Roger Mendelson, CEO of Prushka Fast Debt Recovery, is an outspoken opponent of debt agreements, telling Australian Broker they constitute no more than a bottom-of-the-barrel option for debtors ‘in deep’ and possibly facing legal action.

“Debt agreements are made pursuant to Part IX of the Bankruptcy Act and are recorded on the debtor’s credit file for five years and will be recorded on the ITSA [Insolvency and Trustee Service Australia] data base – which is a public record.”

Furthermore, he argues, the debtor will find it ‘almost impossible’ to get credit during the term of the agreement.

“…For the rest of his life, he will face the question on credit forms ‘have you ever entered into an arrangement pursuant to the Bankruptcy Act?’ He will need to answer this honestly and this will always be a black mark.”

This, however, is where things start to get interesting.

#pb# Malcolm Bartely, director of finance brokerage B Debt Free, says the idea of bankruptcy being the blackest of financial fates is outdated and that the stigma surrounding the term has actually begun to fade.

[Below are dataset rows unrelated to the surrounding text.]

Computed values

crystal; space group; case; expt.; theory; remark; result
PtPdSn4; #123; Au(Pt) center, 1 in 4; -; OFR2; doubtful: it includes the strain energy of another functional's geometry; substitution energy E_sub 1.12 eV
AgCd2GaSe4; #8; (010)-oriented surface, 6.3 Å film; -; HSE06 hybrid DFT; -; CBM depth below vacuum 3.81 eV
TiPt4Pd3Si8; #6; V(Si)^{0} center (site 7 of 8), 32-atom cell; -; GGA-PBEsol; -; density of states N(E) averaged over approximately EF ± 0.4 eV 0.403 states/eV per atom
Sn3Ge7Si6; #8; Si(Ge)^{0} center (site 1 of 7), 48-atom cell; -; AM05; -; calculated ε(lowest unoccupied) − ε(highest occupied) 0.000 eV
CaZn2Ga3; #191; Ni(Zn) center, 1 in 12; -; r2SCAN meta-GGA; -; "lattice parameter a 5.562 angstrom; unit-cell parameter c 4.097 angstrom; mean dopant–neighbour distance over the 6 closest atoms 2.508 angstrom; relative change in volume per atom -1.613 %"
Zn2Si2Bi3P; P1; -; -; HSE06 hybrid DFT; -; calculated bandgap energy 0.36 eV
HgZn3S3Te; Cm; -; -; MACE-MPA-0+D3(BJ) (machine-learned potential); -; cell volume per atom 22.4 Å³/atom
Cu3Au-type Pt3Sn; -; Zn(Sn) center, 25% Zn; -; r2SCAN meta-GGA; -; density of states N(E) averaged over approximately EF ± 0.4 eV 0.485 states/eV per atom
Zr2Zn3Ga3; #47; Si(Ga) center (next to 2 Ga, 6 Zn and 4 Zr), 1 in 12; -; GGA-PBEsol; -; substitution energy E_sub 0.11 eV
InAl5; #123; -; -; GAM; without LO-TO splitting; highest optical phonon frequency at Γ 373 1/cm
CaMgScIn; #216; Li(Mg) center, 1 in 8; -; GGA-PBEsol; -; substitution energy E_sub 0.06 eV
Zr2MoN3; #12; -; -; HSE06 hybrid DFT; -; density of states N(E) averaged over approximately EF ± 0.4 eV 0.232 states/eV per atom
BaPdSbO6; #149; Pd(i)^{0} center, 27-atom cell, from the pure elements; -; GGA-PBEsol; -; formation enthalpy -2.04 eV
KMnCl3 (potassium manganese chloride); #140; V(Cl)^{0} center (2-fold site), 30-atom cell; -; HSE06 hybrid DFT; doubtful; "total spin magnetic moment of the cell 0.000 Bohr magnetons; largest on-site spin moment 4.505 Bohr magnetons"
Co8BC3; C2/m; -; -; r2SCAN meta-GGA; -; "average nearest-neighbor distance around C (CN = 6) 1.890 angstrom; average nearest-neighbor distance around B (CN = 6) 1.945 angstrom"
FeIr2Co4; #38; -; -; PBEsol+DMFT; -; "max. long-lived d moment (PM state) 2.203 Bohr magnetons; largest instantaneous d-shell magnetic moment 2.606 Bohr magnetons"
Sr2AuSb; #225; (110)-oriented surface, 8.2 Å film; -; GGA-PBEsol; -; IP 3.14 eV
V2Pd; #129; (100)-oriented surface, 7.4 Å film; -; GGA-PBEsol; -; workfunction 4.11 eV
Cs4Ga2H8ClF; #139; -; -; GGA-PBEsol; -; ΔHf -0.55 eV per atom
Sn3Ge3Si; Cm; neutral Si vacancy (next to 1 Ge, 1 Si and 2 Sn), 42-atom cell, from the pure elements; -; PET-OMAD-S (machine-learned potential); doubtful: a label or description may not fit the structure that was computed; formation enthalpy 1.13 eV
Ta2Mo2C3; #12; (010)-oriented surface, 4.6 Å film; -; AM05; doubtful; density of states N(E) averaged over approximately EF ± 0.2 eV 0.584 states/eV per atom
TiMo2; #164; (10-11)-oriented surface, 8.9 Å film; -; GGA-PBEsol; -; surface energy σ 2.91 J m-2
C54 titanium digermanide; #70; (001)-oriented surface, 10.9 Å film; -; r2SCAN meta-GGA; -; workfunction 4.17 eV
A15 chromium; -; -; Cr (bcc, Im-3m): band gap 0 eV (a metal, no gap); vdW-DF3-opt2; -; calculated bandgap energy 0.00 eV
V4Cr3; Cm; (010) surface, 4.3 Å film; -; HSE06 hybrid DFT; -; workfunction 3.57 eV
MgLaNO; #29; Bi(Mg) center, 1 in 8; -; AM05; doubtful: it includes the strain energy of another functional's geometry; substitution energy E_sub 5.00 eV
LaYO2Te; #107; (100)-oriented surface, 8.0 Å film; -; MACE-MPA-0 (machine-learned potential); -; surface energy σ 0.75 J m-2
Sn5SSe4; #139; (001)-oriented surface, 14.8 Å film; -; HISS; -; calculated smallest direct gap 0.409 eV
HfNb2TiO8; #35; -; -; GGA-PBEsol; -; cell volume per atom 11.6 Å³/atom
SbS2; #12; atomically thin sheet, 1 layer; -; TM; doubtful: it includes the strain energy of another functional's geometry; ΔHf -0.18 eV per atom
Na3GaI4; #139; (100)-oriented surface, 6.4 Å film; -; GGA-PBEsol; -; IP 4.92 eV
SrS2O6; -; Cl substituting for S in a sheet, 25% Cl; -; MS2; doubtful; IP 6.85 eV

“When faced with the alternatives, most people accept the idea of being prevented from accessing traditional credit for a number of years. They understand that there are in fact many lenders who will consider lending them more money on the basis that their debt agreement is re-paid in the new funding...The younger generation generally are less concerned about what other people think than the older people in our community.”

Mendelson says the growing popularity of debt agreements (according to the ITSA website, a record 2,510 of debt agreements were recorded in the December quarter, 2012) can largely be attributed to heavy promotion by the likes of Fox Symes.

“It can sound tantalising to someone under pressure. The changes made several years ago which provide that the promoter must get paid on the same basis as other creditors has made a big difference in that they are much less inclined to recommend debt agreements if they think that it has a good chance of falling over.”

But Bartley says the ‘changes’ Mendelson is referring to ‘simply sidestepped’ the regulation by insisting upon upfront fees paid before lodgement and says they’ve in no way reduced the number of debt agreements being processed. Judging by the figures above, he has a point.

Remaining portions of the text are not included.